Thursday, October 25, 2007

Painting With Light


It was a sultry night of karaoke jazz in the University of Missouri photography studio in Columbia, Missouri on Monday, October 22, 2007. Josh Bickel, who played the trumpet in his high school band, “always wanted to play the saxophone”.

Critique

I enjoyed this assignment. As always, the hardest thing for me is coming up with good content, and then getting that idea out of my head and technically right on camera. Basically, we just played around with the light, getting used to our light sources and how much output they had. It was fun to see what came up on the camera, but frustrating too because to paint the sax, I had to be dead on the bell and perfect at painting every time: Would the light be in the frame of the camera, look natural, and be ascetically pleasing as far as how much light was burned in. (Groping around in the dark was the biggest challenge, I think.) But the more takes we did, the more we began to get the hang of the effects that could be done with light.

I was trying to get a picture that showed some sort of motion, to portray the emotional side of jazz. After looking at my outtakes on my computer, I realized that I had a pink gel on my flash (from our previous shoot of me on point shoes). I didn’t think about how that would look on Josh’s skin.

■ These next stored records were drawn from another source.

PBE gives a free-standing 2D crystal of MoSTe (+2% biaxial strain in its plane) (remark: doubtful) a CBM depth below vacuum of 3.64 eV.

PBE gives S (space group Pmma) an average DOS within approximately ±0.4 eV of the Fermi level of 0.430 states/eV per atom.

When ZnO (P63mc) is measured, the highest zone-centre phonon is 552 cm⁻¹ (the silent B1 mode, at 10 K, by inelastic neutron scattering, on a single crystal). PBE+D3(BJ) gives B1 zinc oxide (remark: without LO-TO splitting) a maximum zone-center phonon frequency (no LO-TO splitting) of 235 1/cm.

PBE gives In2Ga3PSb4 (space group R3m) (-3% biaxial strain in the (10-10) plane) a mean atomic volume of 29.5 A^3/atom.

rev-vdW-DF2 predicts that TiMoS₄ (space group P6̄m2, #187) has a lattice constant a of 3.239 angstrom, a unit-cell edge length c of 12.12 angstrom, a calculated density of 4.105 g/cm^3, an average nearest-neighbor distance of 2.420 angstrom, a shortest S–neighbor distance in the first coordination shell of 2.415 angstrom and a maximum first-shell S–neighbour separation r_max of 2.424 angstrom.

PET-OMat-S (machine-learned potential) predicts that Fe₂Co₃PdNi₂ (space group Pmm2, #25) has a ΔH_f of -0.02 eV per atom.

When CoFe (phase not stated) at ambient pressure is measured, the band gap is 0 eV (metallic, no gap). SCAN gives B2 CoFe (space group Pm3̄m, #221) (at 7.5 GPa) a computed band gap E_g of 0.00 eV.

r2SCAN predicts that BiFeO₂F₂ (space group C2/c, #15) has a total magnetic moment per atom of 0.00 μ_B/atom.

RPBE predicts that TaNbMo2Co8 (space group P3m1) (+2% uniaxial strain along [1-100]) has an average DOS within approximately ±0.4 eV of the Fermi level of 1.450 states/eV per atom, a near-E_F spin polarization of -10.47 % and a largest atomic spin magnetic moment of 0.974 Bohr magnetons.

RPBE gives Pb2HfTiO6 (space group Amm2) (remark: doubtful: it includes the strain energy of another functional's geometry) a ΔH_f of -2.22 eV per atom.

vdW-DF2 predicts that GaAl₂ (space group P3̄m1, #164) (remark: doubtful: the k-mesh, or the interpolation on it, may be too coarse) has an average DOS within approximately ±0.2 eV of the Fermi level of 0.385 states/eV per atom.

HSE06 predicts that ordered Ta₁.₅Nb₁.₅Br₈ (space group Cm, #8) (remark: doubtful: the step to a band edge, which was taken from another method's bands, may not hold here) has a computed E_g^dir of 0.160 eV.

Crystal & Symmetry & Case & Functional & Remark & Result \\
\hline
Ba0.762Ca2.238SnO & Pm-3m & random substitutional alloy & r²SCAN+rVV10 & - & ΔE_mix 63.8 meV atom⁻¹; interaction parameter Ω 0.561 eV per shared site; theoretical density 4.41 g/cm3; deviation from Vegard's law, (V − V_Vegard)/V_Vegard 1.5 % \\
Si & - & substitutional Ni & r²SCAN with HSE06 band edges & further charges may be stable & FWHM at room temperature of the luminescence from hole capture by a centre of charge -1 0.22 eV \\
monoclinic TaVO4 (tantalum vanadium oxide) & P21/c & (1 0 -1) surface, terminated by 2 O over TaV & r²SCAN+U & - & occupied surface-state energy relative to the VBM 0.15 eV; directionally averaged tensile surface stress 0.5 N/m \\
MgPdPt2O6 & Cmmm & interstitial Pt, in equilibrium with the phases into which the crystal would decompose & r²SCAN with HSE06 band edges & further charges may be stable & formation energy at the VBM for charge state +2 2.73 eV \\
pyrope (Mg3Al2Si3O12) & - & missing Al atom, under the most favorable growth conditions for the defect & r²SCAN with HSE06 band edges & - & formation energy at the VBM for charge state +3 4.73 eV; formation energy at the VBM for charge state +2 5.25 eV; formation energy at the VBM for charge state +1 6.24 eV; formation energy at the VBM for charge state -1 9.16 eV; formation energy at the VBM for charge state -2 10.45 eV; formation energy at the VBM for charge state -3 13.07 eV \\
tetragonal ZnIn2Se4 (zinc indium selenide) & I-4 & (1 1 0) surface, terminated by a half layer of ZnIn over Se & r²SCAN+rVV10 & - & surface energy σ 0.88 J/m2 \\
bixbyite In2O3 & Ia-3 & complex of a Ga dopant on an In site and a missing In atom & r2SCAN & Ga_In–v_In(+2) can rearrange into a lower defect; the host may rearrange around Ga_In–v_In(+2); the host may rearrange around Ga_In–v_In(+1) & (+/2+) charge transition level above the VBM -0.46 eV \\
alpha-quartz SiO2 & - & complex of a S dopant on an O site and a Li interstitial & PBE0 & the host may rearrange around S_O–Li_i(-1); the host may rearrange around Li_i(-1) & pairing energy for S_O[0] + Li_i[−] ⇌ (S_O-Li_i)[−] (positive = bound) 0.73 eV \\
Pb0.743Sr0.257Te & Fm-3m & random substitutional alloy & r²SCAN+rVV10 & - & heat of formation -0.88 eV atom⁻¹ \\
tetragonal intermetallic Zr2Pt2GaBi & I-42d & (0 0 1) surface, terminated by Zr2GaBi over 2 Pt, from the bulk band edges & HSE06 & - & VBM depth below vacuum 4.38 eV \\
rhombohedral Zr5C3N2 & R-3m & (10-11) surface, terminated by a half layer of Zr over N, Zr and C & r2SCAN & - & directionally averaged tensile surface stress -0.8 N/m \\
hexagonal KZnAs (potassium zinc arsenide) & P63/mmc & (0001) surface, terminated by a half layer of K over ZnAs & r²SCAN+rVV10 & The ionisation energy lies outside the usual range, so it may be wrong & directionally averaged tensile surface stress -0.1 N/m \\
LaMn2Si2B & P4/mmm & (101) surface, ending in half a plane of MnB over Si & r2SCAN & - & surface energy σ 1.57 J/m2 \\
ilmenite-type MgGeO3 & R-3 & Mg migration by the vacancy mechanism, charge: 2, path: the easiest that leads in all three directions & r²SCAN on a learned potential's paths & - & activation energy for migration in all three dimensions 1.24 eV \\
MgIrAsO6 & P-31c & (10-12) surface, ending in 2 O over O & r2SCAN & - & sphere-integrated magnetic moment of the topmost iridium atoms 0.65 Bohr magnetons \\
wolframite-type ScTaO4 & - & Ti dopant on a Ta site & r²SCAN with HSE06 band edges & further charges may be stable & (+/3+) charge transition level above the VBM 0.71 eV; (+/3+) charge transition level below the CBM 5.09 eV; (−/0) charge transition level above the VBM 1.12 eV; (−/0) charge transition level below the CBM 4.68 eV; (2−/−) charge transition level above the VBM 5.17 eV; (2−/−) charge transition level below the CBM 0.63 eV \\
Y2Mo4O15 & P21/c & Co on Mo's site, site 4e at 0.12 0.1 0.16 & r²SCAN with HSE06 band edges & - & (+/2+) charge transition level above the VBM 1.20 eV; (+/2+) charge transition level below the CBM 3.60 eV; (0/+) charge transition level above the VBM 1.68 eV; (0/+) charge transition level below the CBM 3.12 eV; (−/0) charge transition level above the VBM 2.10 eV; (−/0) charge transition level below the CBM 2.70 eV \\
tetragonal Sr2CoScAsO3 & P4/nmm & dilute solid solution of magnesium & r2SCAN & it replaces Sc & solution enthalpy at the solid solubility limit 0.19 eV; solute-induced volume change -1.0 Å³ per solute atom \\
tetragonal CuGa3As2Se2 & P-4m2 & H interstitial, under the most favorable growth conditions for the defect & r²SCAN with HSE06 band edges & - & defect formation energy at mid-gap 1.73 eV \\
AgCd2InSe4 & I-42m & In vacancy, in the growth that favours it most & r²SCAN+rVV10 with HSE06 band edges & further charges may be stable & defect formation energy at mid-gap 2.37 eV \\
Ba2YTaO6 & I4/m & Ti on Ta's site & r²SCAN with HSE06 band edges & - & unpaired electron number in the q = +1 state 0.00; unpaired electron number in the q = 0 state 1; unpaired electron number in the q = -1 state 0.00; unpaired electron number in the q = -2 state 1 \\
tetragonal AgBiCr2O8 (silver bismuth chromium oxide) & I-4 & missing O atom, 8g, (x, y, z) = (0.12, 0.24, 0.42), μ_i fixed by the compound's decomposition phases & r²SCAN with HSE06 band edges & further charges may be stable; By its imaginary polar vibration the perfect crystal would distort at 0 K, and these numbers are for the undistorted form & defect formation energy at mid-gap 0.21 eV \\
monoclinic Ag2CdP2S6 & C2/c & - & r²SCAN+rVV10 & - & heat of formation -0.39 eV atom⁻¹ \\
defect chalcopyrite CdGa2Te4 & - & (0 0 1) surface, terminated by a half layer of Ga over 2 Te, from the bulk band edges & r²SCAN+rVV10 & - & EA 3.70 eV \\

- Pt2B (P63/mmc): optB88-vdW net moment 0.00 μB per atom
- vacancy-ordered double perovskite Cs2TeBr6 (Fm-3m), after r2SCAN+rVV10 structural relaxation: G0W0@HSE06 theoretical least direct gap 3.84 eV
- monoclinic Pb2VO2(SeO3)2Cl (P2_1), at the r2SCAN geometry: B3LYP theoretical least direct gap 2.95 eV
- rock-salt RbH (Fm-3m): DFT (PBEsol) volume 26.0 Å³ per atom [experimental value: volume 27.35 Å³/atom (298 K, diffraction)]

Q: What does DFT (r2SCAN) give for a dilute Te solute in hcp Mg (P63/mmc)?
A: The heat of solution of Te on Mg's site is -0.34 eV, the heat of solution of Te on Mg's site at saturation is 1.78 eV and the change of volume by one atom of Te on Mg's site is 6.5 Å³.

Task: estimate the r2SCAN+rVV10 result for LaCuTe2 (Pnma).
Answer: density 6.64 g/cm³, energy above competing phases 61 meV/atom and cohesive energy 4.51 eV/atom

Task: estimate the HSE06+D3 result for Mg5SeS4 (C2/m).
Answer: calculated band gap 3.48 eV

Task: estimate the DFT (r2SCAN) result for MoO16Si4Zr3 (Pmm2).
Answer: energy of formation -3.13 eV per atom

Q: What does HSEsol give for Ag15Al16InS24Te8 (P1)?
A: The calculated band gap with spin-orbit coupling is 1.77 eV, the density is 4.48 g/cm³ and the energy above competing phases is 84 meV/atom.

Q: What does hybrid DFT (HSE06) give for copper thorium titanium oxide (Cu2ThTi2O7) (Cmcm)?
A: The volume is 12.2 Å³ per atom.

Task: estimate the DFT (r2SCAN) result for magnesium molybdenum sulfide (MgMo3S4) (P1).
Answer: energy of formation -0.98 eV per atom

Task: estimate the DFT (r2SCAN) result for the (100) surface of Pb2O3 (P21/c).
Answer: ionization potential 5.66 eV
DFT results

Compound  Symmetry  Case  Method  Remark  Result
MgCdSeTe  R3m  -2% biaxial strain in the (10-10) plane  r2SCAN  -  volume 30.1 A^3/atom
MoWO5  C2/c  -  r2SCAN  -  volume 12.1 A^3/atom
Ga4TeSe3  Cm  -  r2SCAN+D3(BJ)  -  enthalpy of formation -0.60 eV/atom
Li3PS4  I-42m  -  PBEsol  -  bulk modulus B_0 35 GPa
Na2LiVH6  Fm-3m, #225  -  PET-OMat-S (machine-learned potential)  -  lowest zone-centre optic mode frequency (negative when imaginary) -134.7 cm^-1
LuGaF6  R-3, #148  -  r2SCAN  -  calculated E_g 6.69 eV
CaFe7O12  Im-3, #204  -  PBEsol  not the ground state  enthalpy of formation -1.47 eV/atom
Ag2MnSnS4  I-4  -  LDA  -  magnetic moment 0.00 μB per atom
VCoGe  I4mm, #107  -  PBEsol  -  volume 12.1 A^3/atom
MnPdN2  I-42d, #122  -  AM05  -  density of electronic states g(E) within roughly 0.2 eV on either side of the Fermi level 0.788 states/eV per atom
MoCu2B4  Immm  -  PET-OMat-S (machine-learned potential)  -  enthalpy of formation 0.03 eV/atom
PbGeAs2  I-42d, #122  2 GPa  HSE06  -  calculated E_g 0.19 eV
Lu4SiSe3  I4/mmm, #139  -  PBEsol  -  density ρ 9.232 g/cc; average nearest-neighbor distance 2.751 angstrom; length of lattice vector a 5.564 angstrom; unit cell dimension c 11.21 angstrom; average nearest-neighbor distance at the 6-coordinate Lu site 2.790 angstrom
ZrNb2Pt  Ama2, #40  1.5 GPa  r2SCAN  -  density of electronic states g(E) within roughly 0.2 eV on either side of the Fermi level 0.603 states/eV per atom
Ca5Pt2Sn  I4/mcm  -  HSE06  -  calculated E_g 0.00 eV
Cd3Hg5O8  P1  -  rev-vdW-DF2  -  volume 15.0 A^3/atom
Y2Rh5P2  P4/mmm  -  HSE06  -  volume 15.8 A^3/atom
CdZr3Se  Cmcm  -  PBEsol  -  Debye temperature from elastic constants 264.4 K
MgCdZn4O6  P3, #143  -  HSE06  -  calculated direct band gap 2.562 eV
TiMo4  I4/m, #87  -  LAK  -  density of electronic states g(E) within roughly 0.2 eV on either side of the Fermi level 0.597 states/eV per atom
PbSi3  P-4m2, #115  -  PBEsol  -  elastic modulus C33 105.2 GPa; elastic modulus C44 46.30 GPa; ν (Hill average) 0.265; longitudinal sound speed in the polycrystalline material 4.840 km s⁻¹; transverse acoustic velocity v_T in polycrystalline form 2.735 km s⁻¹; Debye temperature from elastic constants 313.4 K
K2CdSiTe4  I-42m, #121  ε_biax = +3% in the (110) plane  PET-MAD-S 1.6 (machine-learned potential)  -  volume 34.6 A^3/atom
NaBaTiBiO6  F-43m  -1% biaxial strain in the (001) plane  BLYP  doubtful  hole effective mass (harmonic mean over directions) 1.369 m₀
LiAs3O8  C2/m  -  LDA  -  calculated direct band gap 1.338 eV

Ga silicate Ga-O scission by HF with H3O⁺ (aqueous, cluster model Ga(OH)2(H2O)-OSi(OH)3), pathway with the new ligand coordinating to the metal first, 3 additional explicit waters, preformed etchant complex at 1 mol/L | ωB97M-V/SMD//B3LYP-D4 (remark: this method missed its lab check; includes the metal's uptake of water; the metal may hold too few waters; forms with a further bridge, which can be much lower, were left out) | ΔGRC relative to isolated reactants (T = 25 °C) -25.2 kJ mol⁻¹ | G(TS1) − G(separated reactants) for Ga–F bond formation with H transfer at 25 °C -9.6 kJ mol⁻¹ | free-energy difference at 25 °C (first intermediate, with the bond intact and a non-water entering group attached to the metal, minus separated reactants) -61.0 kJ mol⁻¹ | TS2 free energy referenced to the free reactants (H-transfer step, T = 25 °C) -21.3 kJ mol⁻¹ | Gibbs energy of the 2nd intermediate with respect to the infinitely separated reactants at 25 °C (bond retained, new group other than water coordinated to the metal) -31.5 kJ mol⁻¹ | free energy at 25 °C of the third activated complex (cleavage of the Ga-O bond) with the separated reactants taken as zero -22.4 kJ mol⁻¹
the aqueous cleavage of the Ge-O bond of GeH2(GeH3)-OH (a cluster model of germanium) by F⁻, 3 further explicit waters, etchant at 1 mol/L, associative path | PBE0-D3(BJ)/SMD//B3LYP-D4 (remark: this method missed its lab check) | ΔGRC relative to isolated reactants (T = 25 °C) 26.3 kJ mol⁻¹ | Gibbs free energy of the intermediate (adduct) relative to the separated reactants at 25 °C 50.7 kJ mol⁻¹ | Gibbs free energy change from the separated reactants to the product complex at 25 °C 38.4 kJ mol⁻¹
neutral aqueous hydrolysis of SiCl(OH)2-Cl at the Si–Cl bond, in neat water with 3 additional explicit waters, associative route | ωB97M-V/C-PCM//B3LYP-D4 (remark: this method missed its lab check) | ΔGRC relative to isolated reactants (T = 25 °C) 5.2 kJ mol⁻¹ | relative Gibbs energy of TS1 (Si-O formation, 25 °C, separated reactants taken as zero) 35.3 kJ mol⁻¹ | Gibbs free energy of the intermediate (adduct) relative to the separated reactants at 25 °C 17.3 kJ mol⁻¹ | Gibbs free energy change from the separated reactants to the product complex at 25 °C -26.2 kJ mol⁻¹
cleavage of the Si–O bond by aqueous F⁻ in the Si(OH)F2-OSiH3 cluster model of SiO2, 6 extra explicit H2O, [etchant] = 1 M, associative pathway | ωB97M-V/SMD//B3LYP-D4 (remark: this method missed its lab check) | ΔGRC relative to isolated reactants (T = 25 °C) 6.6 kJ mol⁻¹ | relative Gibbs energy of intermediate 1 (adduct, 25 °C, separated reactants = 0) -18.2 kJ mol⁻¹ | ΔG of TS2 vs. separated reactants (Si–O formation, 25 °C) 6.3 kJ mol⁻¹ | relative free energy at 25 °C of the adduct formed as the second intermediate, with the sum of the isolated reactants set to zero -4.7 kJ mol⁻¹ | Gibbs free energy of the third intermediate (adduct) relative to the separated reactants at 25 °C 33.4 kJ mol⁻¹ | ΔG_IM4 relative to the sum of the isolated reactants (adduct, T = 25 °C) 14.4 kJ mol⁻¹
reaction of HCl with Si(OH)3–OSi(OH)3 (model compound for SiO2) that cleaves the Si–O linkage in aqueous solution, 3 more waters included explicitly, 1 mol dm⁻³ etchant with its components already associated, proceeds associatively | r²SCAN-D4/SMD//B3LYP-D4 (remark: this method missed its lab check) | ΔGRC relative to isolated reactants (T = 25 °C) -7.3 kJ mol⁻¹ | Gibbs free energy of the first transition state (Si-Cl bond formation and 2 H transfers) relative to the separated reactants at 25 °C 65.2 kJ mol⁻¹ | Gibbs free energy of the intermediate (adduct) relative to the separated reactants at 25 °C 67.1 kJ mol⁻¹ | free energy of the second transition state (Si–O bond breaking) relative to the isolated reactants at 25 °C 85.4 kJ mol⁻¹ | Gibbs free energy change from the separated reactants to the product complex at 25 °C 51.6 kJ mol⁻¹
cleavage of the Si–O bond by the oxygen atom of NH2OH in a Si(OH)F2-OSiH3 cluster representing SiO2 in water, 3 extra explicit H2O, [etchant] = 1 M, associative pathway | PBE0-D3(BJ)/SMD//B3LYP-D4 (remark: this method missed its lab check) | ΔGRC relative to isolated reactants (T = 25 °C) 2.1 kJ mol⁻¹ | relative Gibbs energy of TS1 (Si-O formation, 25 °C, separated reactants taken as zero) 24.4 kJ mol⁻¹ | relative Gibbs energy of intermediate 1 (adduct, 25 °C, separated reactants = 0) 0.2 kJ mol⁻¹ | ΔG of TS2 vs. separated reactants (Si–O formation, 25 °C) 44.5 kJ mol⁻¹ | relative free energy at 25 °C of the adduct formed as the second intermediate, with the sum of the isolated reactants set to zero 34.1 kJ mol⁻¹ | G(TS3, 3 H transfers) − ΣG(isolated reactants) at 25 °C 59.8 kJ mol⁻¹
Si–H bond breaking by F⁻ attack on SiH(GeH3)2-H in water (cluster model for SiGe), 3 extra explicit H2O, [etchant] = 1 M, associative pathway | PBE0-D3(BJ)/SMD//B3LYP-D4 (remark: this method missed its lab check) | ΔGRC relative to isolated reactants (T = 25 °C) 33.8 kJ mol⁻¹ | relative Gibbs energy of TS1 (Si-F formation, 25 °C, separated reactants taken as zero) 58.4 kJ mol⁻¹ | Gibbs free energy of the intermediate (adduct) relative to the separated reactants at 25 °C 51.6 kJ mol⁻¹ | free energy of the Si–H cleavage/H-transfer transition state TS2 at 25 °C relative to the reactants at infinite separation 114.5 kJ mol⁻¹ | Gibbs free energy change from the separated reactants to the product complex at 25 °C -4.2 kJ mol⁻¹
HF attack on cluster-modeled low-k organosilicate (Si(CH3)2(OH)-OH) in water with Si-O bond rupture, 3 extra explicit H2O, [etchant] = 1 M, associative pathway | r²SCAN-D4/SMD//B3LYP-D4 (remark: this method missed its lab check) | ΔGRC relative to isolated reactants (T = 25 °C) 14.3 kJ mol⁻¹ | Gibbs free energy of the first transition state (Si-F bond formation and 3 H transfers) relative to the separated reactants at 25 °C 77.3 kJ mol⁻¹ | Gibbs free energy of the intermediate (adduct) relative to the separated reactants at 25 °C 75.9 kJ mol⁻¹ | Gibbs free energy change from the separated reactants to the product complex at 25 °C -7.0 kJ mol⁻¹
Ti-N bond breaking by aqueous HCl etchant on surface-oxidized Ti nitride (surface cluster model Ti(OH)3-NHTi(OH)3), pathway with the new ligand coordinating to the metal first, 3 additional explicit waters, preformed etchant complex at 1 mol/L | LC-ωPBE-D3(BJ)/SMD//B3LYP-D4 (remark: this method missed its lab check; includes the metal's uptake of water; the metal may hold too few waters; forms with a further bridge, which can be much lower, were left out) | ΔGRC relative to isolated reactants (T = 25 °C) -42.1 kJ mol⁻¹ | ΔG(separated reactants → intermediate) at 25 °C, with the bond still intact and a new ligand other than water on the metal -49.9 kJ mol⁻¹ | free energy of the second transition state (Ti–N bond breaking) relative to the isolated reactants at 25 °C -17.3 kJ mol⁻¹ | Gibbs free energy change from the separated reactants to the product complex at 25 °C -95.3 kJ mol⁻¹
hydrolytic Si–N scission by liquid H2O in a Si(OH)3-NH2 cluster representing silicon nitride, in neat water with 2 additional explicit waters, associative route | DLPNO-CCSD(T)/CBS//B3LYP-D4 plus ωB97M-V/SMD solvation (remark: this method missed its lab check) | ΔGRC relative to isolated reactants (T = 25 °C) 12.0 kJ mol⁻¹ | Gibbs free energy of the first transition state (Si-O bond formation and 2 H transfers) relative to the separated reactants at 25 °C 68.1 kJ mol⁻¹ | Gibbs free energy of the intermediate (adduct) relative to the separated reactants at 25 °C -5.0 kJ mol⁻¹ | free energy of the second transition state (Si–N bond breaking) relative to the isolated reactants at 25 °C 7.8 kJ mol⁻¹ | Gibbs free energy change from the separated reactants to the product complex at 25 °C -32.7 kJ mol⁻¹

For my select, Josh started at the left side of the frame. I popped the flash once on the left side of the room about 10 feet away. Then he moved to the middle right of the frame and bent down. I popped the flash again at the same distance. And then came over and painted light with a reading light (with a pink gel) around the bell, creating swirls going out. I think my only gripe about my select is the pink gel muddied his skin and brown sweater. I should have taken off the gel. Also, I wish that the backdrop were a little blacker on the left side of the picture between the two saxes. The picture also feels a little under exposed to me. I had dialed down the flash to 1/16 because I felt the light output was too bright. But I think 1/8 or ¼ probably would’ve been better. My select was shot at an ISO of 500 and F8. Shutter put on bulb.